Pakistani security forces aided by the FBI have captured a prime al-Qaeda suspect in the September 11th attacks after tracing satellite phone calls, officials and sources said this morning.
Ramzi bin al-Shaiba was among several Arabs arrested last Wednesday after a three-hour shootout at a Karachi apartment on the first anniversary of the attacks, said Pakistan's Interior Minister Moinuddin Haider.
Mr Haider said bin al-Shaiba and the other detainees are in Pakistan. "They are not with the police but our intelligence agencies are interrogating."
The US president has hailed the capture and vowed to hunt down other suspects still at large in the war against terrorism.
"Thanks to the efforts of our folks and people in Pakistan, we captured one of the planners and organizers of the September 11th attack that murdered thousands of people," Bush said.

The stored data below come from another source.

Note: every value here is a machine-learned estimate of the named method's result; none was calculated or measured. Some random noise has been added.

Q: What is the ML-predicted HSE06 association energy (energy released on pairing, with all species neutral) for the nearest-neighbour configuration of Zn at a site normally held by Ge and Cl at an interstitial site in Ge (Fd-3m)? A: 1.0 eV.
The ML-predicted r2SCAN number for the interfacial segregation energy of the Cu interstitial at the interface between Y2In and Si(111) (remark: an idealized interface) is -2.4 eV.
In the ML-predicted r2SCAN description of rock salt-type LiF(001) covered first with 1.4e15 O atoms per square centimetre and then with In(101) (remark: not checked against measurements), the relaxed separation work (lower of the values for leaving the impurity on the film or on the substrate) is 0.2 J/m2.
For Zn occupying one Ge site at the interface of Ge(110) with an overlayer of AuCu (remark: an idealized interface), ML-predicted r2SCAN gives the bulk-to-interface segregation energy as about -0.95 eV.
Within ML-predicted HSE06, the defect binding energy (pair and separate parts all uncharged, positive means bound) for a defect pair in SnO2 (P42/mnm) with the Cl_O substitutional defect next to one Cl atom in an interstitial position comes to 1.47 eV.
For one Cl atom in place of a host O atom as a nearest neighbour of the Zn interstitial in θ-Al2O3, the defect-pair binding energy (all species neutral, positive for attraction) at the ML-predicted HSE06 level of theory is -1.5 eV.
The short answer is that the ML-predicted r2SCAN relaxed separation work (lower of the values for leaving the impurity on the film or on the substrate) for the TiAl(101)/ZrO2-ended BaZrO3(001) (cubic perovskite structure) interface after the addition of H at a coverage of 0.71 ML (remark: not checked against measurements) is about 0.3 J/m2.

Approximate values: calculated results with some random noise added.

Modelling Sr on La's site next to Y on La's site in hexagonal La2O3 (P-3m1) (remark: the host may rearrange around Sr_La–Y_La(+1)) with approximate HSE06, one finds that the ε(1+/0) − E_v is about 0.77 eV.
Applied to C on Si's site next to interstitial Li in alpha-quartz SiO2 (P3221) (remark: C_Si–Li_i can rearrange into a lower defect), approximate HSE06 gives the ε(1+/0) − E_v as 5.00 eV.
Note on Sc on Hf's site next to Sr on Hf's site in HfO2 (Pca21) (remark: the host may rearrange around Sc_Hf–Sr_Hf(+1)): ε(1+/0) − E_v with approximate HSE06 is 1.03 eV.
Going by approximate PBE0, the ε(0/2-) − E_v for Mg on Hf's site next to Zr on Hf's site in monoclinic HfO2 (P21/c) should be about 1.50 eV.
If approximate r2SCAN is used for interstitial H in beta-Si3N4 (P63/m), the resulting ε(1+/1-) − E_v is 3.14 eV.

Surrogate-model predictions

The 1NN complex of substitutional H on the Si site with the N-on-C substitution in 4H-SiC (P63mc) was studied in estimated HSE06 (remark: shallow levels aren't counted), where its E(0/-1) − E_VBM equals 1.15 eV.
Estimates for ideal, clean interfaces

With estimated r²SCAN+rVV10, we obtain for Y2C3(100) [I-43d] with a MnIr(110) [P4/mmm] overlayer a W_sep of 2.9 J/m^2.
With estimated r²SCAN+rVV10, we obtain for Pnnm NiSb2(101) on R3m Ga3PO7(11-20) (remark: this method failed a lab check: work of separation) a W_sep of 1.5 J/m^2.
Calculations on LaRhO3(100) [Pnma] with a LaCuO3(11-20) [R-3c] overlayer with estimated r²SCAN+rVV10 (remark: this method failed a lab check: work of separation) yield a W_sep of 3.2 J/m^2.
Calculations on Immm V3B4(001) on P4132 Mo3Al2C(100) with estimated r²SCAN+rVV10 yield a W_sep of 5.6 J/m^2.
With estimated r²SCAN+rVV10, we obtain for TiAlN2(001) [P4/mmm] [rock salt (100)] with a TaSi2(0001) [P6422] overlayer a W_sep of 2.9 J/m^2.
Calculations on FeGa3(101) [P42/mnm] with a TaN(100) [Fm-3m] overlayer with estimated r²SCAN+rVV10 (remark: this method failed a lab check: work of separation) yield a W_sep of 2.2 J/m^2.
Calculations on Er(10-11) [P63/mmc] with a Pt(111) [Fm-3m] overlayer with estimated r²SCAN+rVV10 yield a W_sep of 5.3 J/m^2.
Calculations on Pm-3m LaZn(110) on P-3m1 Ni2In3(0001) with estimated r²SCAN+rVV10 yield a W_sep of 2.3 J/m^2.
With estimated r²SCAN+rVV10, we obtain for ZrO2(101) [P42/nmc] with a Co2B(110) [I4/mcm] overlayer (remark: this method failed a lab check: work of separation) a W_sep of 2 J/m^2.
Calculations on CaAl4O7(100) [C2/c] with a ScB12(111) [Fm-3m] overlayer with estimated r²SCAN+rVV10 (remark: this method failed a lab check: work of separation) yield a W_sep of 1.4 J/m^2.
With estimated r²SCAN+rVV10, we obtain for Cmcm Nb2B3(010) on Fm-3m LiCl(100) (remark: this method failed a lab check: work of separation) a W_sep of 0.5 J/m^2.
With estimated r²SCAN+rVV10, we obtain for TlBr(110) [Pm-3m] with a Ti3B4(001) [Immm] overlayer (remark: this method failed a lab check: work of separation) a W_sep of 1.1 J/m^2.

Estimated by a model fitted to DFT

## Cmc2₁ WP₂(010)/Fm3̄m Co(100)
ML-r2SCAN+rVV10 results
ideal work of separation (W_sep): 3.05 J/m2

## Im-3 IrAs3(110) on P-62m NaO(10-10)
ML-r2SCAN+rVV10 results
ideal work of separation (W_sep): 1.35 J/m2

Machine-learning estimates, not calculations

{"formula": "bcc columbium", "sg": "#229", "case": "Nb-vacancy-assisted migration of Nb-site vanadium", "xc": "ML-r2SCAN meta-GGA", "migration barrier [eV]": 1.05}
{"formula": "LiTaO3", "sg": "R3c", "case": "Cd migration by the interstitial mechanism, rhombohedral, charge 0", "xc": "ML-estimated r2SCAN meta-GGA", "migration barrier [eV]": 0.81}
{"formula": "garnet Y₃Al₅O₁₂", "sg": "#230", "case": "O-vacancy-assisted migration of O-site Cl, q=+1", "xc": "ML-estimated HSE06 hybrid DFT", "migration barrier [eV]": 3.56}
{"formula": "4H-carborundum", "sg": "#186", "case": "Si-vacancy-assisted migration of Si-site As, q=+2", "xc": "surrogate r2SCAN meta-GGA", "migration barrier [eV]": 5.47}
{"formula": "monoclinic zirconium oxide", "sg": "#14", "case": "O-vacancy-assisted migration of O-site As, q=+1", "xc": "estimated r2SCAN meta-GGA", "migration barrier [eV]": 2.66}
{"formula": "zinc-blende indium monophosphide", "sg": "#216", "case": "Crᵢ migration, q=+3", "xc": "ML-r2SCAN meta-GGA", "migration barrier [eV]": 1.48}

"One by one, we're hunting the killers down. We are relentless, we are strong, and we're not going to stop," he added.
President Pervez Musharraf hailed the arrest, seen as the second most important detention of an al-Qaeda operative in Pakistan following the capture of Osama bin Laden's key lieutenant Abu Zubaydah in March.
"The arrest of these people is a proof that Pakistan is doing whatever is possible to curb terrorism," Pakistani journalists accompanying Musharraf quoted him as saying in New York.
The president described the arrests as "a major achievement by ISI (Pakistan's Inter Services Intelligence)."
A Karachi police source said the ISI and police launched the raid following a tip off from the FBI after a satellite phone call was traced.
In a recent interview with Qatar's Al-Jazeera TV, bin al-Shaiba quoted as saying he was an active al-Qaeda planner in the September 11th attacks on New York and Washington that killed more than 3,000 people.
FBI director Robert Mueller said last year that bin al-Shaiba was to have been one of the hijackers of United Airlines Flight 93 which crashed into a field in Pennsylvania after passengers attacked the air pirates.
He had enrolled in a flying school but was refused entry to the United States four times, Mueller said.
Bin al-Shaiba then handled logistics and money matters for the attacks and entered Pakistan just before September 11th, US officials said.
He was a roommate of Mohammed Atta, the hijackers' ringleader, when an al-Qaeda cell was active in the German city of Hamburg, according to the officials.